Here in the United States, iced coffee and cold coffee are synonymous. You can order a cold brew or iced latte—with or without ice, maybe—but the idea is the same: cold coffee. It’s all about the caffeine and the flavor, really, not the format.
In Israel, iced coffee is something different altogether. Iced coffee in Israel is a frozen sweet coffee slushie that quite often hardly even tastes like coffee at all. It’s more like an ice-blended dessert—sweet, thick, and refreshing. And despite its distance from traditional coffee, it’s wildly popular and beyond dispute delicious.

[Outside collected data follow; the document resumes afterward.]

At the DD-PBE0 on HSE06 geometries level, a Zn dopant on a Si site in β-Si3N4 (charge -1, spin 1/2, about Cs symmetry, nucleus: Si with 4 N at 1.65 to 1.77 Å, 3.5 Å from the atom with the most spin, mean of 2 alike) shows a spin density integrated over the atom's Voronoi cell of 0.001 electrons.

Simulation summary

crystal; space group; case; method; remark; result
β-silicon nitride; P6_3/m; Sc(Si); DD-RSH-CAM; -; "distance between Sc and its nearest neighbor N in the -3 charge state 1.99 Å; distance of the Sc atom from the lattice site, charge -3 0.30 Å"
amorphous InGaZnO4; -; "O atom (of a hydroxyl; neighbours Ga at 1.88 Å (which has 4 O), Zn at 2.06 Å (5 O); H at 0.992 Å; 0.99 Å from the defect) at interstitial H (charge +1; as a hydroxyl; nearest metals Zn at 2.3 Å, Ga at 2.4 Å, Zn at 2.8 Å, In at 3.0 Å and Ga at 3.1 Å), 1 eV broadening, energies calibrated against the measured ZnO peak"; r²SCAN with a full core hole; "such values missed their lab check; a learned potential made the glass; the structure isn't a minimum in HSE06; includes a lasting rearrangement of the glass"; "leading-edge position of the O K-edge XAS at σ_abs = 0.25 Mb 533.76 eV; absorption-weighted mean photon energy ⟨E⟩ at the O K edge from 528 to 548 eV 539.32 eV; O K-edge XANES peak energy (peak 1 of 3) 535.2 eV; energy of the 2nd of 3 peaks in the O K-edge XANES 537.5 eV; O K-edge absorption peak energy (3rd of 3 peaks) 539.3 eV"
First-principles data

With r2SCAN+rVV10, we obtain for a random solid solution of Cu$_2$Cd$_{0.9}$Zn$_{0.1}$GeTe$_4$ (I-42m, no. 121) a formation energy of -0.2 eV per atom.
Calculated properties

At the DD-PBE0 on HSE06 geometries level, the Ti_Si–V_Si pair in 4H-SiC (4H polytype, charge -2, spin 1, on the hexagonal site of Si and the quasi-cubic site of Si, about Cs symmetry, nucleus: Si with 4 C at 1.84 to 1.90 Å, 3.7 Å from the atom with the most spin, mean of 2 alike) (remark: the isotropic part lacks core polarization) shows a ²⁹Si Fermi contact term of 10.5 MHz and a ²⁹Si anisotropic hyperfine parameter b (with A∥ = a + 2b) of -0.43 MHz.
According to PBEsol on HSE06 geometries, the Au_Si–N_Si pair in diamond cubic Si (#227) (charge 0, spin 1, about C3v symmetry, nucleus: Si with 4 Si at 2.34 to 2.36 Å, 3.82 Å from the atom with the most spin, mean of 3 alike) (remark: the ground state is unsure; the isotropic part lacks core polarization) has a ²⁹Si Fermi contact term of 1.75 MHz and a ²⁹Si anisotropic hyperfine parameter b (with A∥ = a + 2b) of 0.41 MHz.
According to PBEsol on HSE06 geometries, the P_Si–P_Si pair in beta-Si₃N₄ (#176) (charge -1, spin 1/2, about C1 symmetry, nucleus: Si with 4 N at 1.72 to 1.74 Å, 2.59 Å from the atom with the most spin) (remark: this charge is never the stable one; the isotropic part lacks core polarization) has a ²⁹Si Fermi contact term of -15.1 MHz and a ²⁹Si anisotropic hyperfine parameter b (with A∥ = a + 2b) of -2.45 MHz.
At the hybrid DFT (HSE06) level, C on O's site next to Ge on Si's site in α-quartz SiO2 (P3221) (charge -1, spin 1/2, about C1 symmetry, nucleus: Si with 3 O at 1.63 to 1.65 Å and 1 C at 1.76 Å, 1.76 Å from the atom with the most spin) (remark: the isotropic part lacks core polarization) shows a ²⁹Si Fermi contact term of 45.3 MHz and a ²⁹Si anisotropic hyperfine parameter b (with A∥ = a + 2b) of -3.08 MHz.
At the hybrid DFT (HSE06) level, a V_N center in orthorhombic Si₂N₂O (#36) (charge -2, spin 1/2, about C1 symmetry, nucleus: Si with 1 O at 1.69 Å, 2 N at 1.77 to 1.80 Å and 1 Si at 2.37 Å, 2.37 Å from the atom with the most spin) (remark: the isotropic part lacks core polarization) shows a ²⁹Si Fermi contact term of -72.0 MHz and a ²⁹Si anisotropic hyperfine parameter b (with A∥ = a + 2b) of -13.4 MHz.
DFT results

hybrid DFT (HSE06) run on Ag2K2S4Th (C2/m, No. 12) finished: theoretical band gap = 2.45 eV
hybrid DFT (HSE06) run on SSe2Y2 (Immm, No. 71) finished: theoretical band gap = 1.94 eV
hybrid DFT (HSE06) run on Au4BiSbSn2 (I4/mmm, No. 139) finished: theoretical band gap = 0.00 eV
hybrid DFT (HSE06) run on O6SnV2 (C2/c, No. 15), lattice parameters set to SnNb2O6 values finished: theoretical band gap = 1.76 eV
hybrid DFT (HSE06) run on BaCdOS (P63mc) finished: theoretical band gap = 3.04 eV
B3PW91 run on ordered Hg0.6Zn0.4Te (I-4m2, No. 119) finished: theoretical band gap = 0.90 eV
HISS+SOC run on MgTlInZnF6 (F-43m) finished: theoretical band gap = 4.11 eV
hybrid DFT (HSE06) run on LiLuTe2 (P3m1) finished: theoretical band gap = 2.09 eV
HSE06+D3 run on CdCl2-type nickel(IV) oxide finished: theoretical band gap = 2.67 eV
HSEsol+SOC run on CuIrTa (Cmcm, No. 63) finished: theoretical band gap = 0.00 eV
hybrid DFT (HSE06) run on AlBNSb (Pmm2) finished: theoretical band gap = 0.00 eV
DFT (r2SCAN) run on Pb3Hg3Se5Te (P3m1) finished: theoretical band gap = 0.00 eV
hybrid DFT (HSE06) run on Cl5Cs2OTa (I4mm, No. 107) finished: theoretical band gap = 4.07 eV
DD-r2SCANH run on Ga2Al3P3Bi2 (Imm2) finished: theoretical band gap = 0.94 eV
hybrid DFT (HSE06) run on Cu3Ga2Zn (P4/mmm, No. 123), lattice parameters set to Ir3ZnGa2 values finished: theoretical band gap = 0.00 eV
RS-DDH run on ordered ZnGeP0.5As1.5 (C2, No. 5) finished: theoretical band gap = 1.05 eV
optB86b-vdW run on In4AlPSb4 (R3m) finished: theoretical band gap = 0.00 eV
GW (G0W0 from HSE06) run on manganese(II) orthovanadate (P-1, No. 2) finished: theoretical band gap = 3.02 eV
OFR2 run on CMgScY2 (P4/mmm, No. 123) finished: theoretical band gap = 0.00 eV
TPSS run on thorium nitride fluoride (R-3m, No. 166), (0001) plane strained biaxially by +0.75% finished: theoretical band gap = 2.29 eV; vs observed: unstrained ThNF (R-3m): band gap = 3.0 eV (approximate experimental value)
optB88-vdW run on double perovskite Ba2O6SbY finished: theoretical band gap = 3.74 eV
r2SCAN+SOC run on Ag8ScTa (P4/m, No. 83) finished: theoretical band gap = 0.00 eV
DFT-PBEsol run on ordered Ga0.2Al0.8As0.8P0.2 (I-4m2, No. 119) finished: theoretical band gap = 1.26 eV
DFT (r2SCAN) run on LiNi2P2 (I4/mmm, No. 139), (001) plane strained biaxially by +1.5% finished: theoretical band gap = 0.00 eV
r2SCAN0 run on CuAlTe2 (I-42d), +3% biaxial strain in the (100) plane, other dimensions held finished: theoretical band gap = 2.90 eV; vs observed: unstrained CuAlTe2 (chalcopyrite, I-42d): band gap = 2.06 eV (300 K)
HISS+SOC run on BaMgSn2Te4 (P2/m, No. 10) finished: theoretical band gap = 0.41 eV
PBEsol+D3 run on Ag2CdS4Si (Pmn2_1, No. 31), (010) plane strained biaxially by -0.8% finished: theoretical band gap = 1.28 eV; vs observed: unstrained Ag2CdS4Si (Pmn21): band gap = 2.56 eV (powder, diffuse reflectance)
TASK run on ordered Rb0.5Li0.5TaO3 (Pmm2, No. 25) finished: theoretical band gap = 3.21 eV
hybrid DFT (HSE06) run on SrAgO2 (P4/mmm), -0.8% uniaxial strain along [001] finished: theoretical band gap = 0.00 eV
DFT-PBEsol run on LiSSbSe (Pm, No. 6), strained +1.5% in shear between [001] and [010] (remark: doubtful: the gap is so narrow that the bands may be crossed or inverted) finished: theoretical band gap = 0.07 eV
DD-RSH-CAM run on caesium bifluoride (R-3m, No. 166) finished: theoretical band gap = 12.70 eV
HSE03 run on NbO (Pm-3m), at 7.5 GPa finished: theoretical band gap = 0.00 eV; vs observed: NbO (Pm-3m) at ambient pressure: band gap = 0 eV (a metal, no gap)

Computed values

DFT (PBEsol) run on GaIn2Sb3 (Imm2, no. 44), (010) surface plane, d_slab = 20.3 Å finished: conduction band minimum below the vacuum level = 4.3 eV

DFT results

## (010)-oriented SrAgVTe₃ surface (P2₁/m, #11), film thickness 8.4 Å
optPBE-vdW results
remark: doubtful: it includes the strain energy of another functional's geometry
surface energy σ: 0.5 J m-2

## (100)-oriented NbMo₄ surface (I4/m, #87), film thickness 10.6 Å
HSE06 results
remark: doubtful: it includes the strain energy of another functional's geometry
surface energy σ: 3.5 J m-2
DFT results

EuNi₂Ge₂ in I4/mmm was studied in DFT (PBE), where its formation enthalpy equals -0.60 eV atom⁻¹.
Within r²SCAN+U, Mn₇SiO₁₆ in P2/c is found to have a formation enthalpy of -1.95 eV atom⁻¹.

Calculated properties

| Compound | Space group | System | Theory | Remark | Segregation energy (on the site nearest the fault plane, negative if bound) [eV] |
|---|---|---|---|---|---|
| ruthenium aluminide (RuAl) | Pm-3m | V_Ru at the (112) APB, 1/2[11-1] translation, with the structure then moved off ideal parallel to the fault plane | r2SCAN | not checked against measurements; may be too low, as whole planes slid | -0.114 |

First-principles data

| Crystal | Symmetry | Functional | Formation enthalpy [eV per atom] |
|---|---|---|---|
| Sc2Ti3Si4 | P21/c | r2SCAN+rVV10 | -0.9 |
| Sr3Bi2Te2S4 | R-3m | r2SCAN+rVV10 | -1.5 |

To my Israel Studies class, this drink became a routine in no time. For nearly a month, every day during break, my friends and I would walk over to Eran’s snack shack and get a small iced coffee for ten shekel. It was our routine. Later on, the daily practice expired, but my preference for Israeli iced coffee did not.
They don’t have much of the espresso drinks I’ve learned to love in America, like cappuccinos, cortados, or flat whites. But when I was there, I did not miss them. When I didn’t want the slushie, iced coffee, I would get what is called a cold coffee—an iced coffee by American standards. It was a simple, unadorned drink served over ice and actually tasted like coffee.
Still, whenever I went to the beach, I would usually have to choose between the two. The cold coffee was more familiar in flavor, but the iced coffee was more suitable for the destination. The frozen texture was more comfortable under the hot sun, and it stayed cooler longer. It was a seasonal and practical choice, and one that somehow always seemed fitting.
Since returning to California, even on chilly days, I periodically miss that version of iced coffee. There’s something about the experience—simple, sweet, and refreshing—that has stuck with me. When I return to Israel, you best believe one of the first things I’ll do is get an iced coffee.